Bob Bailey, “Chapter 1 -- Beginnings: From Amateur Teams to Disgrace in the National League [mimeo, 1999]’, page 1.

 

1860.22 – Routledge’s “Ball Games” Depicts Simplified Form of Stoolball

 

“This is an old English sport, mentioned by Gower and Chaucer, and was at one period common to women as well as men.  In the Northern parts of England, particularly in Yorkshire, it is practiced in the following manner: -- A stool being set upon the ground, one of the players takes his place before it, while his antagonist, standing at a distance, tosses a ball, with the intention of striking the stool.  It is the former player’s business to prevent this, by striking it away with the hand, reckoning one to the game for every stroke of the ball; if, on the contrary, it should be missed by the hand, and hit the stool, the players change places.  The conqueror of the game is he who strikes the ball most times before it touches the stool.”

 

Ball Games [George Routledge, New York, ], pp 61-62.  The copy of this book at MCC is annotated “c1860” in hand.  Note:  This game, having only two players, no bat, no running, is highly simplified.  It does not appear to reflect knowledge of the more evolved Sussex play at about this period.  A cursory Google search reveals no stoolball reference in Geoffrey Chaucer or his contemporary John Gower; but then, spelling is a big issue, right?

 

1860c.26 – British Book Shows Several Safe-Haven Games – Cricket, Rounders, Feeder, Nine Holes, Doutee Stool, and Stoolball

Ball Games with Illustrations (Routledge and Sons, London, 1860 [as annotated by the MCC]).

<snip>

Rounders:  “a most excellent game, and very popular in some of our English counties.”  One-handed batting; teams of five or more, stones or stakes for bases, runners out be plugging or force-out at home, one-out-side-out, three strikes and out, balks allowed, foul balls in play [pages 57-60].

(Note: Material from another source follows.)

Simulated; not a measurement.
{"formula": "Ca3BiRu4O14", "space_group": "R-3m", "property": "Mössbauer parameters", "of": {"nucleus": "99Ru"}, "method": {"name": "r²SCAN", "program": "dft", "known_error": "In our tests its isomer shifts missed 11 measured ones by 0.06 mm/s on average, of a range of 1.9."}, "notes": ["The parameters are for atoms at rest. Velocities are for the γ ray of 89.4 keV. The coupling is eQVzz, for the excited level's tabulated quadrupole moment Q of +231 mb (Stone, IAEA, INDC(NDS)-0833, 2021). A site's number counts its element's sites in the structure's order.", "The hyperfine field rests on the calculated magnetic order, leaves out its orbital and dipolar parts, which can be as large, and isn't given as a value. In our tests on two oxides, with parallel spins, it was 0.9 and 2.9 times the measured one.", "The isomer shift is against Ru metal, from the density at the nucleus by a straight line that is fitted to the measured shifts of 11 sites. Four of those are complex ions, which we calculated in salts of our own choice. We haven't compared this nucleus's calculated couplings with measured ones.", "Spin–orbit coupling is left out, which can move the gradients at and beside Bi. In our tests it moved some heavy elements' by next to nothing, and Bi's in Bi₂Se₃ by over half.", "The gradients are those of the magnetic state, whose order, uneven filling of the orbitals or slight distortion can give a site a gradient or an asymmetry that the structure's symmetry forbids.", "The gradient at Ru depends on how its open d shell is filled, which spin–orbit coupling, left out here, can change. In our tests on four salts of Fe with nearly degenerate d orbitals, the splittings were mostly 1.6 to 3 times too large.", "A range runs over a site's atoms, which the magnetic state makes differ.", "The remaining notes are on the crystal's structure and ground state.", "With spin–orbit coupling a gap in r²SCAN is usually too narrow, so it needn't be nearer the real one than the gap without.", "The magnetic orders were compared without spin–orbit coupling, which is strong on Ru, and can change which is lowest.", "r²SCAN can choose the wrong magnetic order, or give one to a crystal that really has none."], "caution": "The crystal's structure or ground state is in some doubt; see the notes after the results.", "structure": {"cell": {"a": 7.201, "c": 17.653}, "sites": [["Ca", "9d", 0.5, 0, 0.5], ["Bi", "3a", 0, 0, 0], ["Ru", "3b", 0, 0, 0.5], ["Ru", "9e", 0.5, 0, 0], ["O", "6c", 0, 0, 0.1225], ["O", "18h", 0.1314, 0.8686, 0.4403], ["O", "18h", 0.1372, 0.8628, 0.6888]], "relaxed_in": "r²SCAN", "starting_structure": "a guess, made by putting other elements into another crystal's structure, and relaxing or resizing it with learned potentials"}, "values": {"sites": {"Ru1": {"isomer_shift_mm_per_s": 0.0, "quadrupole_coupling_mm_per_s": 0.2, "Vzz_1e21_V_per_m2": 2.61, "asymmetry": 0.23, "Vzz_axis": "at 52° to its shortest bond (to O)", "contact_hyperfine_field_T": null}, "Ru2": {"isomer_shift_mm_per_s": -0.09, "quadrupole_coupling_mm_per_s": {"from": 0.85, "to": 0.87}, "Vzz_1e21_V_per_m2": {"from": 10.9, "to": 11.3}, "asymmetry": {"from": 0.07, "to": 0.14}, "Vzz_axis": "along c", "contact_hyperfine_field_T": null}}, "mean_isomer_shift_mm_per_s": -0.07}, "ground_state": {"method": "r²SCAN", "program": "dft", "energy_above_hull_meV_per_atom": 0, "magnetic_order": "antiferromagnetic"}, "notes_on_the_results": {"notes": ["At Ru1 the calculation gives a contact hyperfine field of size 45.4 T.", "At Ru2 the calculation gives a contact hyperfine field of size 35.6 T.", "By Löwdin's projections, Ru1's d orbitals hold 5.97 electrons, and dxy + dx²−y² − (dxz + dyz)/2 − dz² is 0.00, with z along the axis of Vzz; Ru2's d orbitals hold 6.08 electrons, and dxy + dx²−y² − (dxz + dyz)/2 − dz² is +0.36, with z along the axis of Vzz. These counts move charge from anions to cations, so they compare only between sites with like neighbours, and to about 0.03 electron. A positive imbalance makes Vzz more positive, but uneven p orbitals, which aren't counted, often outweigh it.", "The remaining notes are on the crystal's structure and ground state.", "In its magnetic order, a distortion shifts atoms by up to 0.05 Å, which is averaged out in the structure that is given.", "Without a U, the gap in r²SCAN of a compound with moments on an open d shell can be several times too narrow."]}, "run_times": {"this_property": ["r²SCAN single point with electric field gradients (44 atoms, 72 k-points, spin-polarised): 2.3 min on 16 vCPUs (AMD EPYC).", "r²SCAN single point (44 atoms, 72 k-points, spin-polarised): 2.9 min on 16 vCPUs (AMD EPYC).", "Together these used 82 vCPU-minutes."]}}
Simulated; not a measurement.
{"formula": "Rh2FeIn", "space_group": "P4/mmm", "property": "relaxed structure and formation energy", "method": {"name": "r²SCAN", "program": "dft", "known_error": "On magnetic metals in our tests, it missed measured formation enthalpies by 0.08 eV per atom and volumes by 2% on average. Its competing phases and elements may have used any of our builds. Put on one zero, their energies agreed within 0.13 meV per atom in nine of ten, but about one magnetic run in fifty ended in another state."}, "notes": ["A learned potential took the relaxation's first steps, and DFT finished it. No distortion of lower symmetry was looked for, except any that an order of spins or orbitals brings, so the crystal may be unstable against one.", "The hull is built from a list of measured and predicted phases of these elements, in the same method. Most of those were relaxed by a learned potential and then loosely by DFT, which in a few left the potential's cell as it was.", "In our tests the cohesive energies of 22 transition metals missed by 0.4 eV per atom on average, and a compound carries its elements' errors in proportion.", "The states at the Fermi level are averaged over about 0.1 eV.", "r²SCAN puts the magnetic metals Cr, Fe and Co too low in energy beside many of their compounds, so one that has been made can seem unstable, most of all where that element is among its competing phases. In our tests, the formation energies of CoSb, Co₂P, Zr₂Co, HfCo₂, FeGe, FeSi and Cr₃Si lay about 0.1 to 0.2 eV per atom above measured ones, but those of Pt's alloys with Cr or Fe (CrPt₃, FePt, FePt₃ and Fe₃Pt) lay about as far below.", "r²SCAN can give a metal moments that are too large, or that the real one lacks, and can choose the wrong order."], "structure": {"cell": {"a": 4.349, "c": 3.15}, "sites": [["Rh", "2e", 0, 0.5, 0.5], ["Fe", "1a", 0, 0, 0], ["In", "1c", 0.5, 0.5, 0]], "relaxed_in": "r²SCAN", "before_relaxation": {"source": "a calculated one from the Alexandria database", "space_group": "P4/mmm", "cell": {"a": 4.364, "c": 3.224}, "sites": [["Rh", "2e", 0, 0.5, 0.5], ["Fe", "1a", 0, 0, 0], ["In", "1c", 0.5, 0.5, 0]]}}, "values": {"formation_energy_eV_per_atom": -0.325, "energy_above_hull_meV_per_atom": 50, "cohesive_energy_eV_per_atom": 4.81, "band_gap_eV": 0.0, "states_at_fermi_level_per_eV_per_atom": 0.35, "unenhanced_sommerfeld_coefficient_mJ_per_K2_per_mol_of_atoms": 0.83, "density_g_per_cm3": 10.49, "volume_Å3_per_atom": 14.9, "magnetic_order": "antiferromagnetic", "kind_of_order_is_decided_in_this_method": true, "net_moment_μB_per_formula_unit": 0.0, "dimensions_of_bonding": 3, "is_polar": false, "nearest_neighbours_Å": {"Rh–Fe": 2.69, "Rh–In": 2.69}, "neighbours": {"Rh": "4 Fe at 2.69 Å, 4 In at 2.69 Å and 6 Rh (4 at 3.08 and 2 at 3.15 Å)", "Fe": "8 Rh at 2.69 Å, 4 In at 3.08 Å and 2 Fe at 3.15 Å", "In": "8 Rh at 2.69 Å, 4 Fe at 3.08 Å and 2 In at 3.15 Å"}, "lowest_mixture_of_other_formulas": [{"formula": "FeRh", "space_group": "Pm-3m", "share_of_atoms": 0.5, "formation_energy_eV_per_atom": -0.235, "structure_is_from": "the Materials Project"}, {"formula": "RhIn", "space_group": "Pm-3m", "share_of_atoms": 0.5, "formation_energy_eV_per_atom": -0.515, "structure_is_from": "the Materials Project"}], "energy_above_that_mixture_meV_per_atom": 50}, "notes_on_the_results": {"notes": ["The formation energy is relative to fcc Rh, ferromagnetic bcc Fe and tetragonal In.", "Another structure of this formula, one from the Materials Project in space group Fm-3m, lies 31 meV per atom below the crystal. That structure has a formation energy of −0.357 eV per atom and 14.9 Å³ per atom, and is listed with 4 atoms in its primitive cell. On its own mesh of k-points, that structure's gap is zero in r²SCAN."]}, "run_times": {"relaxation_and_ground_state": ["The learned potential PET-OMat, first guess at the structure, which DFT may not use (4 atoms): 11 s on 4 vCPUs (AMD EPYC).", "r²SCAN single point, 13 runs: from 7 s (4 atoms, 144 k-points, spin-polarised) to 64 s (16 atoms, 128 k-points, spin-polarised, light settings) on 4 vCPUs (Intel Xeon), summing to 4.5 min.", "r²SCAN single point (16 atoms, 128 k-points, spin-polarised, light settings): 14 s on 16 vCPUs (Intel Xeon).", "r²SCAN relaxation (4 atoms, 576 k-points, spin-polarised, 4 steps): 17 s on 4 vCPUs (Intel Xeon).", "r²SCAN relaxation, 2 runs (spin-polarised): 9 s (8 atoms, 288 k-points, 4 steps) and 20 s (4 atoms, 3,388 k-points, 5 steps) on 16 vCPUs (Intel Xeon).", "r²SCAN single point with band energies (8 atoms, 720 k-points, bands at 186 k-points, spin-polarised): 22 s on 16 vCPUs (Intel Xeon).", "Together these used 37 vCPU-minutes."]}}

Stool-Ball:  “an old English sport, mentioned by Gower and Chaucer, and was at one period common to women as well as men. Player defends against thrown ball hitting his stool [pages 61 ff].”

 

1861.2 –Stoolball Played, in Co-ed Form

 

Stoolball was played at Chailey [Sussex] in 1861.  Major Lionel King . . . first saw stoolball in the early ‘sixties, while still a very small boy.  He watched a game in a field belonging to Eastfield Lodge, Hassocks [Sussex], and both men and maidens were playing”  Russell-Goggs, in “Stoolball in Sussex,” The Sussex County Magazine, volume 2, no. 7 (July 1928), page 322.  Note:  Russell-Goggs does not give a source for this report.